Assessing impacts of global climate change on water and food security in the black soil region of Northeast China using an improved SWAT-CO2 model.

Future climate change may have substantial impacts on both water resources and food security in China's black soil region. The Liao River Basin (LRB; 220,000 km2) is representative of the main black soil area, making it ideal for studying climate change effects on black soil. In this study, the Soil and Water Assessment Tool (SWAT) model was first initialized for the LRB. Actual evapotranspiration (ETa) values calculated using the Surface Energy Balance System (SEBS) model and city-level corn (Zea mays L.) yields were then used to calibrate the SWAT model.

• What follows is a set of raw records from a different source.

Measured properties

By experiment, one obtains for HgTe (interdiffusion, metal saturated, extrapolated to pure compound, for Se, 823 K) a diffusion coefficient of 3e-12 cm²/s. Measurements on La0.6Sr0.4Co0.2Fe0.8O3 (perovskite, self-diffusion, oxygen-deficient O3-delta, for O, 873 K) yield a diffusion coefficient of 1.7e-10 cm²/s. By experiment, one obtains for SiC (for Be, 2573 K) a diffusion coefficient of 1e-07 cm²/s. Measurements on SiO2 (for O, 1273 K) yield a diffusion coefficient of 1.3e-18 cm²/s. By experiment, one obtains for Fe2O3 (frozen-in disorder, for Rn, 293 K) a diffusion coefficient of 7.5e-16 cm²/s. Measurements on Co1.16Fe1.84O4 (spinel, self-diffusion, for Fe, 1453 K) yield a diffusion coefficient of 2.7e-11 cm²/s. By experiment, one obtains for Cu (for Cu, 1133 K) a diffusion coefficient of 1.65e-10 cm²/s. Measurements on Ta (polycrystal, read from a graph, for Co, 2330 K) yield a diffusion coefficient of 8e-09 cm²/s. By experiment, one obtains for Cr0.092Ni0.79Co0.118 (fcc, main ternary interdiffusion coefficient, Co solvent-fixed frame, for Ni, 1573 K) a diffusion coefficient of 7.4e-10 cm²/s. By experiment, one obtains for MoO3 (film, CVD at 200 C, precursor/O2 ratio 1/20, annealed at 400 C, for Li) a diffusion coefficient of 2.2e-13 cm²/s. Measurements on Cu0.983In0.017 (polycrystal, for In, 1089 K) yield a diffusion coefficient of 1.3e-09 cm²/s. Measurements on Si (for Bi, 1373 K) yield a diffusion coefficient of 2e-14 cm²/s. Measurements on Si (for Co, 1429 K) yield a diffusion coefficient of 8e-06 cm²/s. By experiment, one obtains for Fe (Im-3m, ferrite (α, bcc), derived from literature diffusion measurements, for C, 923 K) a diffusion coefficient of 4.5e-07 cm²/s. Measurements on Ge (interstitial diffusivity, for Ag, 983 K) yield a diffusion coefficient of 2e-06 cm²/s. Measurements on Ag (for Cd, 1123 K) yield a diffusion coefficient of 3.4e-09 cm²/s. By experiment, one obtains for Ba2YCu3O6.9375 (chemical diffusion, oxidation step, averaged composition, for O, 698 K) a diffusion coefficient of 2.38e-06 cm²/s. By experiment, one obtains for ZnS (approximate value, for Se, 1343 K) a diffusion coefficient of 5e-13 cm²/s. By experiment, one obtains for Nb0.90W0.10 (polycrystal, for Nb, 2680 K) a diffusion coefficient of 7.6e-09 cm²/s. Measurements on Pb (initial concentration 2 at% Sn, for Sn, 518 K) yield a diffusion coefficient of 3.1e-11 cm²/s. By experiment, one obtains for Cu (polycrystal, for Cu, 1220 K) a diffusion coefficient of 6.7e-10 cm²/s. By experiment, one obtains for Au0.05Cu0.95 (polycrystal, for Au, 1133 K) a diffusion coefficient of 2.08e-10 cm²/s. Measurements on Cu2O (polycrystal, tracer, oxygen pressure 1 atm, for Cu, 1273 K) yield a diffusion coefficient of 3.2e-08 cm²/s. By experiment, one obtains for Fe (apparent diffusion coefficient, for H, 298 K) a diffusion coefficient of 7e-05 cm²/s. By experiment, one obtains for GaSb (isoconcentration, Zn level 4.5e20 cm-3, for Zn, 833 K) a diffusion coefficient of 1.8e-11 cm²/s. Measurements on Cu2S (monoclinic chalcocite, chemical diffusion coefficient, stoichiometric Cu2.000S, for Cu, 293 K) yield a diffusion coefficient of 1.1e-06 cm²/s. Measurements on Co0.85Ga0.1O (polycrystal, tracer diffusion, 90-95% dense, for Ga, 1783 K) yield a diffusion coefficient of 1.72e-07 cm²/s. By experiment, one obtains for Si (for P, 1248 K) a diffusion coefficient of 1.7e-14 cm²/s. By experiment, one obtains for Li12Si7 (chemical diffusion coefficient (not self-diffusion), maximum within phase's composition range, for Li, 688 K) a diffusion coefficient of 8.1e-05 cm²/s. By experiment, one obtains for Na0.9982K0.0018 (polycrystal, for Na, 323 K) a diffusion coefficient of 2.26e-08 cm²/s. By experiment, one obtains for Au0.0125Cu0.9875 (polycrystal, for Au, 1133 K) a diffusion coefficient of 1.7e-10 cm²/s. By experiment, one obtains for Ag (chemical diffusion, 22.55 at.% Zn alloy, for Zn, 1023 K) a diffusion coefficient of 1.3e-08 cm²/s.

| Compound | Band gap (eV) |
|---|---|
| W2B | 0 |
| YBa2Cu3O6 | 1.7 |
| Ba2NiWO6 | 3.2 |
| BaTi(PO4)2 | 3.8 |
| Ba0.928Ca0.072Si2 | 1.17 |
| BaNi2P2 | 0 |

Experimental results

When Fe (673 K) is measured, the resistivity is 43 μΩ cm.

{"formula": "Nb0.834V0.166C (Fm-3m)", "source": "experimental", "unit cell": "a = 4.443 Å"}
{"formula": "C7H9N3 (P-1, 294 K)", "source": "experimental", "unit cell": "8.11 Å³ per atom"}
{"formula": "Co0.1Zn0.9Fe2O4 (Fd-3m)", "source": "experimental", "unit cell": "a = 8.442 Å"}
{"formula": "Ca2Al4Si4O17 (C2/c)", "source": "experimental", "unit cell": "14.78 Å³ per atom"}
{"formula": "C8H12CuN6O12 (P-1, 296 K)", "source": "experimental", "unit cell": "9.61 Å³ per atom"}
{"formula": "TaRu (P4/mmm)", "source": "experimental", "unit cell": "a = 3.053 Å, c = 3.389 Å, 15.79 Å³ per atom"}
{"formula": "EuPd3Si2 (Imma, orthorhombic ErRh3Si2-type, Imma setting, 300 K)", "source": "experimental", "unit cell": "a = 7.148 Å, b = 10.074 Å, c = 5.751 Å"}
{"formula": "C26H26Br2N2S3 (P-1, 298 K)", "source": "experimental", "unit cell": "a = 8.798 Å, b = 13.21 Å, c = 13.288 Å"}
{"formula": "K2ZnBr4 (P21/m)", "source": "experimental", "unit cell": "a = 7.215 Å, c = 9.188 Å"}
{"formula": "VC0.95N0.05 (Fm-3m)", "source": "experimental", "unit cell": "a = 4.158 Å"}
{"formula": "Li8N2Te (I41md, powder, 293 K)", "source": "experimental", "unit cell": "a = 7.214 Å, c = 10.287 Å"}
{"formula": "CaMn2As2 (P-3m1, powder, trigonal CaAl2Si2-type, hexagonal setting, 300 K)", "source": "experimental", "unit cell": "a = 4.238 Å, c = 7.033 Å"}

For Al₂₃O₂₇N₅, E_g = 6.2 eV.

The band gap in CeTi₂O₆ amounts to 2.7 eV.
Reported measurements

Researchers measured CdGeO3 (garnet-like high-pressure phase, average, eight-coordinated Cd(I) site, for Cd-O) and found that its bond length is 2.45 Å.
Researchers measured VO2 (P21/c, short distance within V pairs, for V-V) and found that its bond length is 2.62 Å.
Researchers measured Np (Pnma, α, orthorhombic, for Np-Np, 293 K) and found that its bond length is 2.6 Å.
Researchers measured CuI (for Cu-I) and found that its bond length is 2.62 Å.
When MnSiO3 (pyroxmangite, tetrahedron mean, site Si3, for Si-O) is measured, the bond length is 1.633 Å.
When ReP4 (orthorhombic, metal-metal pair distance, for Re-Re) is measured, the bond length is 3.012 Å.
Researchers measured PbMo6Se8 (shorter intracluster distance, for Mo-Mo) and found that its bond length is 2.697 Å.
When KH3(SeO4)2 (Se-OH bond, H2SeO4 unit, for Se-O) is measured, the bond length is 1.685 Å.
Researchers measured Nd1.2Sr1.8Mn2O7 (polycrystal, apical Mn-O(2), for Mn-O, 298 K) and found that its bond length is 2.038 Å.
When CaCO3 (Pnma, aragonite, average in carbonate group, for C-O) is measured, the bond length is 1.282 Å.
When ReCl3 (terminal Cl, out of plane, for Re-Cl) is measured, the bond length is 2.29 Å.
When PdU2S4 (Fdd2, shorter of two distances, for Pd-S) is measured, the bond length is 2.38 Å.
When Cu2(AsO4)(OH) (olivenite, four short bonds, octahedral (4+2) Cu site, for Cu-O) is measured, the bond length is 1.99 Å.
When Er2Si2O7 (RE Di D, mean over 6-coordinated Er site, for Er-O) is measured, the bond length is 2.26 Å.
Researchers measured Ba(N3)2 (P21/m, N2-N3 in asymmetric azide II ion, for N-N) and found that its bond length is 1.158 Å.
Researchers measured SrCl2 (for Sr-Cl) and found that its bond length is 2.99 Å.
Researchers measured Ca2Cu(OH)4(B(OH)4)2 (P-1, henmilite, shorter of two Cu-O distances, for Cu-O) and found that its bond length is 1.939 Å.
When Tl4O3 (P21/m, monoclinic, shortest Tl3+-O distance in distorted octahedron, for Tl-O) is measured, the bond length is 2.2 Å.
When Cu12Sb4S13 (I-43m, tetrahedrite, for Sb-S) is measured, the bond length is 2.45 Å.
When N2O4 (cubic, for N-N, 145 K) is measured, the bond length is 1.726 Å.
Researchers measured BaGe3O6(OH)2 (C2/c, Ge(1) site, shortest, for Ge-O) and found that its bond length is 1.851 Å.
When CaAl12O19 (hibonite, shortest Al-O distance, tetrahedral Al(2) site, for Al-O) is measured, the bond length is 1.801 Å.
When ThSe (Fm-3m, NaCl type (B1), for Th-Se) is measured, the bond length is 2.945 Å.
Researchers measured InSe (R3m, for In-In) and found that its bond length is 2.82 Å.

The bandgap is 0 eV for NbSe3, 0 eV for Pd2Se, 1.4 eV for CdSe0.4Te0.6, 1.1 eV for AgIn5Se8, 1.71 eV for Tl2CdGeSe4 and 1.62 eV for RbTb2CuSe4.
Experiments find that BaP2O6 (P212121) has a unit cell of a = 4.51 Å, b = 8.36 Å, c = 13.44 Å, 14.08 Å³ per atom.
Experiment gives Ni0.6Fe0.4Al2O4 (Fd-3m) a unit cell of a = 8.088 Å.
Experiments find that BH4CN (P-1, 100 K) has a unit cell of 7.76 Å³ per atom.
Experiments find that Ho7FeI12 (R-3, 293 K) has a unit cell of a = 15.297 Å, c = 10.625 Å, 35.89 Å³ per atom.
Experiment gives AuSeCl7 (P21/c) a unit cell of 27.64 Å³ per atom.
Experiments find that C8H12 (C2/c, 103 K) has a unit cell of b = 6.072 Å.
Experiments find that Ni4Mo (I4/m) has a unit cell of a = 5.72 Å, c = 3.564 Å.
Experiment gives Sn9GeTe10 (Fm-3m) a unit cell of a = 6.273 Å.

Finally, the SWAT model was modified to accept dynamic CO2 input and output crop transpiration, soil evaporation, and canopy interception separately to explore the impacts of future climate change on ET related variables and crop water productivity (CWP) in the LRB. Simulation scenario design included 22 General Circulation Models (GCMs) and 4 Shared Socioeconomic Pathways (SSPs) scenarios from the latest Coupled Model Intercomparison Project 6 (CMIP6) for two 30-year periods of 2041-2070 and 2071-2100. The predicted results showed a significant (P < 0.05) increase in air temperatures and precipitation in the LRB. In contrast, solar radiation decreased significantly and was most reduced for the SSP3-7.0 scenario. Reference evapotranspiration (ETo), ETa, and soil evaporation significantly increased in future scenarios, while canopy interception and crop transpiration showed significant reductions, particularly under the 2071-2100 SSP5-8.5 scenario. Overall, corn yield elevated considerably (P < 0.05) with the largest increase for the SSP5-8.5 scenario during 2071-2100. However, the SSP3-7.0 scenario indicated a significant decline in yield. Future changes in CWP were similar to those for corn yield, with significant increases in the SSP1-2.6, SSP2-4.5, and SSP5-8.5 scenarios. These findings suggested future climate change may have a positive impact on corn production in the black soil region of the LRB.